Subject: Re: [virtio-comment] Re: [virtio] [PATCH] virtio: clarify feature negotiation


On Fri, 21 Jan 2022 17:05:07 +0100
Cornelia Huck <cohuck@redhat.com> wrote:

> On Fri, Jan 21 2022, Halil Pasic <pasic@linux.ibm.com> wrote:
> 
> > On Thu, 20 Jan 2022 14:05:37 +0100
> > Cornelia Huck <cohuck@redhat.com> wrote:
> >  
> >> On Wed, Jan 19 2022, "Michael S. Tsirkin" <mst@redhat.com> wrote:
> >>   
> >> > On Wed, Jan 19, 2022 at 01:23:19PM +0100, Halil Pasic wrote:    
> 
> >> My take would be:
> >> - If the driver wrote a set of feature bits that contain MTU but not
> >>   VERSION_1, the device MUST provide a valid mtu value in platform
> >>   endian.
> >> - If the driver wrote a set of feature bits that contain MTU and
> >>   VERSION_1, the device MUST provide a valid mtu value in little
> >>   endian.
> >> - If the driver has not written the MTU bit, the device MAY provide
> >>   anything (but it could make an educated guess and provide a valid mtu
> >>   value in any endianness it thinks the driver might be expecting.)
> >>   If that is not something that the driver can use, it's really the
> >>   driver's problem for not setting the feature bit.  
> >
> > We actually don't have to take any educated guesses for endinannes. We
> > can do the transport specific detection.
> >
> > The problem with serving whatever is, that we are declaring a bunch of
> > drivers non-spec-conform with this. Can you name me one driver, that did
> > the right thing?  
> 
> I don't understand how that makes any driver non-conformant...

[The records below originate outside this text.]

DFT results

[HSE06 hybrid DFT] Sr2NiPtO6 [P21/c]: largest magnitude of the magnetisation integrated over one Ni-centred atomic sphere = 1.75 μB, largest magnitude of the magnetisation integrated over one Pt-centred atomic sphere = 0.69 μB, largest magnitude of the magnetisation integrated over one O-centred atomic sphere = 0.22 μB
[r²SCAN+rVV10] C8H12S2 [Cmce]: electron effective mass mn* (density of states) = 1.3 m₀, Nc at 300 K = 3.8e+19 cm^-3, energy of the next conduction band above the lowest one = 0.23 eV, hole mass = 1.4 m₀, effective hole mass for density of states calculations = 1.4 m₀, effective density of states for holes at T = 300 K = 4e+19 cm^-3
[r2SCAN meta-GGA] AlRuSc [#62]: 400–700 nm absorption cross section per volume of a sphere in water in the small-particle limit = 12 μm²/μm³, 700–1350 nm absorption cross section per volume of a sphere in water in the small-particle limit = 4.7 μm²/μm³
[r²SCAN+U] CrO7RbV2 [#13]: elastic stiffness constant C11 = 63.0 GPa, elastic stiffness constant C12 = 47.8 GPa, elastic stiffness constant C13 = 37.5 GPa, elastic stiffness constant C22 = 188 GPa, elastic stiffness constant C23 = 49.1 GPa, elastic stiffness constant C33 = 226 GPa
[r²SCAN+U+rVV10] CsTlCoI4 [P21/m]: unsigned on-site spin magnetic moment (Co, w/ SOC) = 2.57 μB
[r2SCAN meta-GGA] ClF4Na [#119]: hull distance = 45 meV atom⁻¹, cohesive energy Ec = 2.42 eV/atom, calculated density = 2.49 g/cm³
[r²SCAN shifted to the HSE06 gap] HfO3Sr [#99]: long-wavelength refractive index = 1.95, electronic contribution to the dielectric constant = 3.78, 589 nm refractive index = 1.98, Δn (long-wavelength limit) = 0.000, double refraction for 589 nm light = 0.000, Abbe number = 43
[r²SCAN+rVV10] GeSb4Te4 [#164]: interband ε2 at 3 eV = 12, interband ε2 at 5 eV = 3.3
[r²SCAN+rVV10] Bi3CaPd2 [#26]: R(450 nm) = 53 %, R(550 nm) = 58 %, R(633 nm) = 62 %, R(650 nm) = 62 %
[r2SCAN meta-GGA] Mg2Ni8SrY [#160]: cell volume per atom = 14.4 Å³/atom
[r2SCAN meta-GGA] Ca2IrMgO6 [#14]: magnetic moment per atom = 0.00 Bohr magnetons per atom
[r²SCAN+U] F7Fr2KMn2 [#139]: valence-band hole effective mass within the ab plane = 27 m₀
[r2SCAN meta-GGA] LaPd9Zr2 [#123]: elastic stiffness constant C11 = 241 GPa, elastic stiffness constant C12 = 116 GPa, elastic stiffness constant C13 = 116 GPa, elastic stiffness constant C33 = 235 GPa, elastic stiffness constant C44 = 76.4 GPa, elastic stiffness constant C66 = 84.4 GPa
[r²SCAN+rVV10] Ni2PtRb2Se4 [#69]: E(VB) − E(VB−1) = 0.22 eV
[r2SCAN meta-GGA] PdAg6Au5 [C2/m]: 400–700 nm absorption cross section per volume of a sphere in water in the small-particle limit = 35 μm²/μm³, 700–1350 nm absorption cross section per volume of a sphere in water in the small-particle limit = 1.9 μm²/μm³
[r2SCAN meta-GGA] Hf4Mn3Ru [#123]: orbital-resolved DOS at EF for Hf 5d (eV⁻¹ per Hf atom) = 0.37, orbital-resolved DOS at EF for Mn 3d (eV⁻¹ per Mn atom) = 0.74, orbital-resolved DOS at EF for Ru 4d (eV⁻¹ per Ru atom) = 0.17
[r²SCAN+rVV10] Cr3GaTe8Zn2 [#166]: modulus of rigidity (G) = 28.0 GPa, elastic modulus = 72.6 GPa, Poisson's ratio ν = 0.29, calculated density = 6.18 g/cm³, bulk modulus (K) = 58.8 GPa, elastic anisotropy index Aᵁ = 0.29
[r2SCAN meta-GGA] PRu2W [#123]: number of electrons in occupied 5d states per W atom = 4.8, occupied W 5d band center relative to the Fermi level = -2.77 eV, number of electrons in occupied 4d states per Ru atom = 7.2, occupied Ru 4d band center relative to the Fermi level = -3.19 eV, number of electrons in occupied 3p states per P atom = 3.2, occupied P 3p band center relative to the Fermi level = -5.99 eV
[r2SCAN meta-GGA] NiRhTa4 [#97]: 400–700 nm absorption cross section per volume of a sphere in water in the small-particle limit = 12 μm²/μm³, 700–1350 nm absorption cross section per volume of a sphere in water in the small-particle limit = 3.4 μm²/μm³
[r²SCAN+rVV10 shifted to the HSE06 gap] Se3SiTl2 [#2]: 589 nm refractive index along an indicatrix axis inclined at 24° to a = 2.99, refractive index n at 39° from [010] (λ = 589 nm) = 3.06, n (λ = 589 nm, E at 27° to c) = 3.35
[r2SCAN meta-GGA] C2CrGa2V3 [#156]: mean atoms-in-molecules (AIM) basin volume for V = 9.4 Å^3, mean atoms-in-molecules (AIM) basin volume for Cr = 9.8 Å^3, mean atoms-in-molecules (AIM) basin volume for Ga = 17.5 Å^3, mean atoms-in-molecules (AIM) basin volume for C = 10.3 Å^3
[r2SCAN meta-GGA] Ag2CuPS4 [#82]: electron effective mass m* = 0.25 m₀
[r²SCAN+rVV10] As2STe2 [#2]: number of electrons in occupied 4s states per As atom = 1.8, band center ε_4s − E_VBM of occupied As states = -10.68 eV, number of electrons in occupied 4p states per As atom = 3.0, band center ε_4p − E_VBM of occupied As states = -4.06 eV, number of electrons in occupied 5s states per Te atom = 1.9, band center ε_5s − E_VBM of occupied Te states = -10.81 eV
[r2SCAN meta-GGA] Ga3Sr3Zn [#12]: E_form = -0.44 eV/atom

{"formula": "C3H20N4S10", "sg": "Fmm2", "xc": "r2SCAN+D3(BJ)", "calculated minimum direct energy gap [eV]": 1.760}
{"formula": "MoO₈WZr", "sg": "Cm", "case": "+1.5% strain along [010], no Poisson relaxation", "xc": "GLLB-SC", "calculated minimum direct energy gap [eV]": 5.051}
{"formula": "AlGaN₄Y₂", "sg": "C2/m", "case": "uniaxial [010] strain of -0.5%", "xc": "DFT (PBEsol)", "calculated minimum direct energy gap [eV]": 1.637}
{"formula": "Pt₃S₃Se₅Sn", "sg": "Pm", "xc": "HSE06+D3(BJ)", "calculated minimum direct energy gap [eV]": 1.355}
{"formula": "Ag₂BaGeS₃Se", "sg": "P2₁", "case": "-3% biaxial strain parallel to (100)", "xc": "hybrid DFT (HSE06)", "calculated minimum direct energy gap [eV]": 1.611, "energy relative to the unstrained structure [meV per atom]": 8.353, "mean in-plane normal stress in the tension-positive convention [GPa]": -1.800}
{"formula": "Al₂Ga₂N₅Sc", "sg": "Imm2", "xc": "hybrid DFT (HSE06)", "calculated minimum direct energy gap [eV]": 3.906}
{"formula": "GeLa₂O₇Ti", "sg": "Cmc2₁", "case": "strained +1.5% in shear between [001] and [100]", "xc": "DFT (r2SCAN)", "calculated minimum direct energy gap [eV]": 3.100}
{"formula": "O₃PbZr", "sg": "R3̄", "case": "+1.5% strain along [0001], no Poisson relaxation", "xc": "hybrid DFT (HSE06)", "remark": "doubtful: it relaxed to a cell whose proportions differ from the given one's by over 8%", "calculated minimum direct energy gap [eV]": 4.907, "harmonic average of the effective mass of holes over crystal directions [m₀]": 0.684, "energy relative to the unstrained structure [meV per atom]": 0.287, "σ_uniaxial (tensile > 0) [GPa]": 0.079}
{"formula": "SSe₂TeZn₄", "sg": "R3m", "xc": "hybrid DFT (HSE06)", "calculated minimum direct energy gap [eV]": 1.393}
{"formula": "Ge₂Mg₃O₆Zn", "sg": "P4mm", "xc": "DFT (LDA)", "calculated minimum direct energy gap [eV]": 2.042}
{"formula": "C₂₂H₁₈N₂O₂S₄", "sg": "P2₁/c", "case": "under an applied pressure of 2 GPa", "xc": "DSH", "calculated minimum direct energy gap [eV]": 2.893}
{"formula": "S₂Se₂Te₂W₃", "sg": "P3m1", "case": "under an applied pressure of 1 GPa", "xc": "HSE06+D3", "calculated minimum direct energy gap [eV]": 2.008, "harmonic average of the effective mass of holes over crystal directions [m₀]": 0.910}
{"formula": "LiBa4Bi3O12", "sg": "Im-3m", "case": "on the lattice of LiBa4Ta3O12", "xc": "GW (G0W0@r2SCAN)", "calculated minimum direct energy gap [eV]": 2.559, "median ħω of optical transitions [eV]": 9.710}
{"formula": "Cu₄GeMg₂S₈Si", "sg": "Amm2", "xc": "DFT (PBEsol)", "calculated minimum direct energy gap [eV]": 0.992}
{"formula": "ordered ZnSe₀.₅Te₀.₅", "sg": "R3m", "xc": "hybrid DFT (HSE06)", "calculated minimum direct energy gap [eV]": 1.581, "measured": "ZnSe0.5Te0.5 (alloy, F-43m): band gap 2.12 eV"}
{"formula": "Bi₂Cd₃MgSb₂Sr₂", "sg": "Cm", "xc": "hybrid DFT (HSE06)", "calculated minimum direct energy gap [eV]": 0.605}
{"formula": "anatase-type O₂Zr", "xc": "DD-r2SCANH", "calculated minimum direct energy gap [eV]": 6.778, "measured": "O2Zr (monoclinic, P21/c): smallest direct gap 5.3 eV (electron energy loss spectroscopy)"}
{"formula": "CH8N4O4S", "sg": "P-1", "xc": "HSE06+D3(BJ)", "calculated minimum direct energy gap [eV]": 7.092}
{"formula": "Pb3HgS3Se", "sg": "R3m", "xc": "hybrid DFT (HSE06)", "calculated minimum direct energy gap [eV]": 1.063}
{"formula": "Cd₂Hg₂MgTe₅", "sg": "Imm2", "xc": "TPSS", "calculated minimum direct energy gap [eV]": 0.474}
{"formula": "C₁₆H₁₁ClO", "sg": "P1", "xc": "rVV10", "calculated minimum direct energy gap [eV]": 2.114}
{"formula": "PbSe₂Sn", "case": "ultrathin sheet", "xc": "HSE06@PBE", "calculated minimum direct energy gap [eV]": 2.240}
{"formula": "Al₃AsInSb₃", "sg": "R3m", "xc": "PBE0", "calculated minimum direct energy gap [eV]": 1.602}
{"formula": "titanite-type CaGe₂O₅", "sg": "C2/c", "case": "strained +3.6% in shear between [100] and [010]", "xc": "PBEsol0", "calculated minimum direct energy gap [eV]": 5.298}
{"formula": "ordered GaSe₀.₅S₀.₅", "sg": "R3m", "xc": "rev-vdW-DF2", "calculated minimum direct energy gap [eV]": 1.026}
{"formula": "Mo₃S₆Se₂W", "sg": "Imm2", "case": "under an applied pressure of 1 GPa", "xc": "hybrid DFT (HSE06)", "calculated minimum direct energy gap [eV]": 1.518}
{"formula": "F₂H₃NOSSi", "sg": "P1̄", "case": "under an applied pressure of 0.5 GPa", "xc": "B1WC", "calculated minimum direct energy gap [eV]": 7.149}
{"formula": "Na₂Rb₂SeTe", "sg": "Imma", "xc": "r2SCANh", "calculated minimum direct energy gap [eV]": 3.013}
{"formula": "AuH₆LiRb₂", "sg": "I4/mmm", "xc": "hybrid DFT (HSE06)", "calculated minimum direct energy gap [eV]": 3.610}
{"formula": "C₁₄H₁₀Br₂", "sg": "P2₁/c", "case": "under an applied pressure of 0.5 GPa", "xc": "DFT (LDA)", "calculated minimum direct energy gap [eV]": 3.308}
{"formula": "S₃Y₂", "sg": "Fddd", "xc": "PBE0", "calculated minimum direct energy gap [eV]": 3.508, "median ħω of optical transitions [eV]": 7.631, "measured": "S3Y2 (monoclinic, P21/m): band gap 2.58 eV"}
{"formula": "GaLa₂N₆Sc₃", "sg": "Pm", "case": "fixed Y₂Sc₃GaN₆ cell", "xc": "evGW@r2SCAN", "calculated minimum direct energy gap [eV]": 0.474}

{"formula": "amorphous multicomponent oxide with In, Ga and Zn cations in a mole ratio of 10:1:1", "case": "O atom (bonded to 3 In and 1 Ga; 3.79 Å from the defect) at interstitial H (charge +1; as a hydroxyl; nearest metals Zn at 2.2 Å, In at 2.6 Å, In at 2.7 Å, In at 2.8 Å and In at 2.9 Å)", "xc": "DFT (r2SCAN)", "remark": "such values missed their lab check; a learned potential made the glass; the sign means little, as η is near 1", "quadrupole coupling C_Q of ¹⁷O [MHz]": 0.61, "field-gradient asymmetry η": 0.92}
{"formula": "elementary step *Al(Me-amd)(CH₃) → *Al(Me-amd) + *CH₃ over Al/Co-terminated CoAl(110)", "case": "Me-amd: N,N'-dimethylacetamidinate", "xc": "RPBE//rev-vdW-DF2", "remark": "this method puts whole depositions too far uphill", "reaction energy (each species adsorbed separately) [eV]": -0.64}
{"formula": "free pair of neutral osmium and lead atoms", "case": "lowest state found, impact parameter b = 0, vs. E_cm", "xc": "scalar-relativistic PBE0", "remark": "not checked against measurements; lacks spin-orbit coupling, which matters here", "distance of closest approach (at 1 eV) [Å]": 2.028, "distance of closest approach (at 3 eV) [Å]": 1.952, "distance of closest approach (at 10 eV) [Å]": 1.793, "distance of closest approach (at 30 eV) [Å]": 1.575, "distance of closest approach (at 100 eV) [Å]": 1.295}
{"formula": "amorphous InGaZnO4 (cooled at 3 K/ps)", "case": "O atom (bonded to 1 In, 1 Ga and 1 Zn; 2.74 Å from the defect) at an O vacancy (charge 0; the missing O was bonded to 2 Ga and 1 Zn; nearest metals Ga at 1.4 Å, Zn at 1.4 Å, Ga at 2.1 Å, Zn at 3.5 Å and Zn at 3.6 Å)", "xc": "LAK on r2SCAN geometries", "remark": "such values missed their lab check; a learned potential made the glass", "quadrupole coupling C_Q of ¹⁷O [MHz]": 4.96}
{"formula": "the gas-phase dissociative electron attachment e⁻ + FeO(OH) → Fe(OH)⁻ + O", "xc": "CCSD(T)//ωB97X-D3(BJ)", "remark": "not checked against measurements; some of this molecule's thresholds have a large triples correction; a ground state's spin is unsure", "thermochemical threshold energy at 0 K [eV]": 3.50}
{"formula": "a-SiO₂ slab with 4.1 surface OH per nm²", "case": "reaction [C2H3O2]* + HfCp2Cl2 → Cl* + [C2H3O2]Hf(C5H5)2Cl (HfCp2Cl2 = dichlorobis(cyclopentadienyl)hafnium) at a full inhibitor layer of acetic acid (bound by AcOH + OH* → C2H3O2* + H2O; 3.4 per nm²), A = 1.45 nm² per cell", "xc": "ωB97M-V//r2SCAN+rVV10", "remark": "not checked against measurements; a spectator ligand has slipped on or left its metal; one patch of a glass that a learned potential made; the slab has a lower form", "reaction energy (from the separated reactants to the adsorbed products) [eV]": 0.26}
{"formula": "ring-opening step cyclo[C(CHC)CHCHCHCH]* -> CHCHCHCHCCHC* on the Ru(101̄1) surface", "xc": "rev-vdW-DF2", "remark": "this method missed its lab check", "activation barrier from the adsorbed reactant [eV]": 0.82}
{"formula": "gas-phase dissociation ZnCl(dmae)⁺ (rearranged) → Zn(dmae)⁺ + Cl", "case": "dmae: 2-dimethylaminoethoxo", "xc": "ωB97M-V//ωB97X-D3(BJ)", "remark": "not checked against measurements", "dissociation energy at 0 K [eV]": 3.07}
{"formula": "cubic BP", "case": "Sn(P), net charge -1 per defect, number density 1 x 10^20/cm^3, scattering by free charge carriers excluded", "xc": "HSE06 (partly with r2SCAN force constants) + T-matrix and Boltzmann transport", "remark": "the same calculation in r2SCAN missed its lab check on dopants that give free carriers", "lattice thermal conductivity at 300 K (free paths limited by boundaries to 20 nm) [W/(m K)]": 28.0, "lattice thermal conductivity at 300 K (free paths limited by boundaries to 100 nm) [W/(m K)]": 61.7, "lattice thermal conductivity at 300 K (free paths limited by boundaries to 1000 nm) [W/(m K)]": 97.8}
{"formula": "SiC (4H polytype, (0001̄) face, H-covered)", "case": "reaction SiH2Cl2(g) + H* → SiH2Cl* + HCl(g) (exchange with a surface group; the two bonds swap partners) at a surface C atom, in-plane supercell area of 0.98 nm²", "xc": "r2SCAN+rVV10", "change in the cell's outward dipole (at the transition state, from the surface before the step) [e Å]": -0.81, "change in the cell's outward dipole (after the step, with any gaseous product gone, from the surface before the step) [e Å]": -0.35}
{"formula": "Sn substitutional at the In site of freestanding single-layer InSe", "xc": "r2SCAN+rVV10", "remark": "a lower bound, as the guest's own compounds aren't counted; not checked against measurements", "formation energy when neutral (In-rich, with Sn from α-Sn) [eV]": 1.47, "formation energy when neutral (Se-rich, with Sn from α-Sn) [eV]": 0.28}
{"formula": "the gas-phase ion-pair formation e⁻ + SiH2(SH) → SiH2⁺ + SH⁻ + e⁻", "xc": "PBE0-D3(BJ)//ωB97X-D3(BJ)", "remark": "not checked against measurements", "thermochemical threshold energy at 0 K [eV]": 9.81}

At the r2SCAN on r2SCAN+rVV10 geometries level, a C atom (bonded to 3 H and C; one of 2 alike) of intact adsorbed acetylacetone (enol) on bare InP(110) (coverage 0.68 per nm²) shows a ground-state Bader charge of C of -0.06 e, an atoms-in-molecules (AIM) charge on C with the core vacancy present and its charge counted of -1.15 e, an adsorbate Bader electron gain in the core-hole state (overstates charge transfer) of 0.16 and a max–min spread in initial-state C 1s chemical shifts among like atoms of 0.19 eV.
At the r2SCAN-D4//ωB97X-D3(BJ) level, the gas-phase ion-pair formation e⁻ + ZrF4(NMe3) → ZrF3(NMe3)⁺ + F⁻ + e⁻ (remark: not checked against measurements) shows a reaction threshold energy from thermochemistry at 0 K of 8.96 eV.
According to RPBE + dilute-defect thermodynamics, V<sub>Cu</sub> in monoclinic Al1 Cu1 [C2/m] (Wyckoff multiplicity 2, site symmetry 2/m, β = 125°) (remark: the same calculation in r2SCAN missed its lab check on diffusion in compounds) has an apparent defect formation energy at 300 °C, stoichiometric composition of 0.59 eV, an apparent defect formation energy at 300 °C, 0.2 at.% excess Al of 0.33 eV and an apparent defect formation energy at 300 °C, 0.2 at.% excess Cu of 0.76 eV.
According to DFT (PBEsol), the band of the O-H stretch of OH bonded to Hf (one mode per cell) at the reacting site before the step O-H* + HfBr4 → O-HfBr3* + HBr on hydroxylated (-111) face of monoclinic-phase HfO<sub>2</sub> with singly coordinated OH at 2.3 nm⁻² and bridging OH at 2.3 nm⁻² (A<sub>cell</sub> = 1.3 nm²) (remark: such values missed their lab check in r2SCAN+rVV10) has a harm. freq. of 3704 cm-1.
According to PBE0-D3(BJ)//ωB97X-D3(BJ), the gas-phase ion-pair formation e⁻ + SiCpCl2 → SiCpCl⁺ + Cl⁻ + e⁻ (remark: not checked against measurements) has a reaction threshold energy from thermochemistry at 0 K of 7.01 eV.
According to PBE0-D3(BJ)//ωB97X-D3(BJ), an intermediate of the gas-phase ligand exchange Cu(Me-amd) + AlCl3 → CuCl + Al(Me-amd)Cl2 (singlet, with both the old and the new bonds; Me-amd: N,N'-dimethylacetamidinate) (remark: not checked against measurements) has a H(298 K) − ΣH(free reactants, 298 K) of -302.0 kJ mol⁻¹.
At the r2SCAN+rVV10 level, a surface Mo atom (bonded to O and 10 Mo, and to O of the adsorbate; 1.1 Å below the adsorbate-free surface's top heavy atom) beside intact adsorbed MeSO3H on Mo(110), with half a layer of O in threefold hollows (2×1) (coverage 0.89 per nm²) (remark: at best metastable, as a reacted form is lower) shows an internuclear distance of the molybdenum-oxygen bond of 2.11 angstrom, a lower end of the Mo–Mo bond-length range of 2.60 angstrom, a longest Mo–Mo bond length of 3.24 angstrom and a Mo–O bond length to the adsorbate of 2.23 angstrom.
At the ωB97X-D3(BJ) level, gaseous RuMe(CO) (name: carbonyl(methyl)ruthenium) shows a ZPE of 1.180 eV, a lowest harmonic wavenumber ν̃_min of 107 cm-1 and a maximum harmonic vibrational wavenumber of 3107 cm-1.
According to hybrid DFT (HSE06), O<sub>2</sub>-substituted 1T-ZrSe<sub>2</sub> single layer, O<sub>2</sub> on the Se sublattice, free-standing (remark: the same atoms are lower as another defect; such sites, shapes and spins missed their lab check) has a net spin polarization N_↑ − N_↓ in the +2 charge state of 0.0 Bohr magnetons, a net spin polarization N_↑ − N_↓ in the 0 charge state of 0.0 Bohr magnetons and a net spin polarization N_↑ − N_↓ in the -2 charge state of 0.0 Bohr magnetons.
At the r2SCAN+rVV10//rev-vdW-DF2 level, CH<sub>2</sub>OH on ethylbenzene-modified Ru(10-15) (1.8 ethylbenzene molecules nm⁻²) (1.69 nm² cell, PhEt: ethylbenzene) (remark: the same calculation in rev-vdW-DF2 missed its lab check on clean surfaces; the clean surface's cell may differ in width) shows a ΔE<sub>ads</sub> relative to the clean surface (positive = weaker adsorption) of 0.56 eV.
According to DFT-LDA, Y-substituted polar orthorhombic Hf<sub>0.5</sub>Zr<sub>0.5</sub>O<sub>2</sub> with Y on 6.25% of cation sites and 1.56% of the O sites vacant to compensate it ((111)-oriented film, ε = -1% (biaxial), one Hf<sub>15</sub>Zr<sub>15</sub>Y<sub>2</sub>O<sub>63</sub> special quasirandom structure, monodomain, x1 along the long cell axis, x3 along P referenced to fluorite) (remark: not checked against measurements) has a piezoelectric stress coefficient e<sub>33</sub> of -1.67 C m⁻², a piezoelectric stress coefficient e<sub>31</sub> of -0.70 C m⁻², a piezoelectric stress coefficient e<sub>32</sub> of -1.49 C m⁻², a piezoelectric stress coefficient e<sub>15</sub> of -0.06 C m⁻² and a piezoelectric stress coefficient e<sub>24</sub> of 0.76 C m⁻².
According to r2SCAN+rVV10, OH-terminated α-cristobalite SiO<sub>2</sub>(101) (4.9 single Si-OH per nm²) after uptake of 2.5 HF per nm² (A = 1.63 nm² per surface cell) has an average Bader charge on added F atoms coordinated to 1 Si of -0.87 e and a mean F-Si bond length for added fluorine bonded to 1 Si of 1.581 angstrom.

In my reading, before this patch the the spec implies, that the driver
is fine to read and use device-specific config fields to figure out which
features to write. I'm quoting form the spec "Read device feature bits,
and write the subset of feature bits understood by the OS and driver to
the device. During this step the driver MAY read (but MUST NOT write) the
device-specific configuration fields to check that it can support the
device before accepting it." (3.1.1 Driver Requirements: Device
Initialization).

With this change we basically introduce a new step, which the driver
is supposed to do in order to get sane values. Instead of
[read features, read config, write supported features] we say the
driver should do [read features, write features which could be supported
(modulo what the config says), read config, write actually supported
features].

So the drivers currently out there, that do the early config read to
validate if they support some of the features don't fulfill the new
driver requirements. In my reading of the spec, a driver that does
not some fulfill the driver requirements is non-conform.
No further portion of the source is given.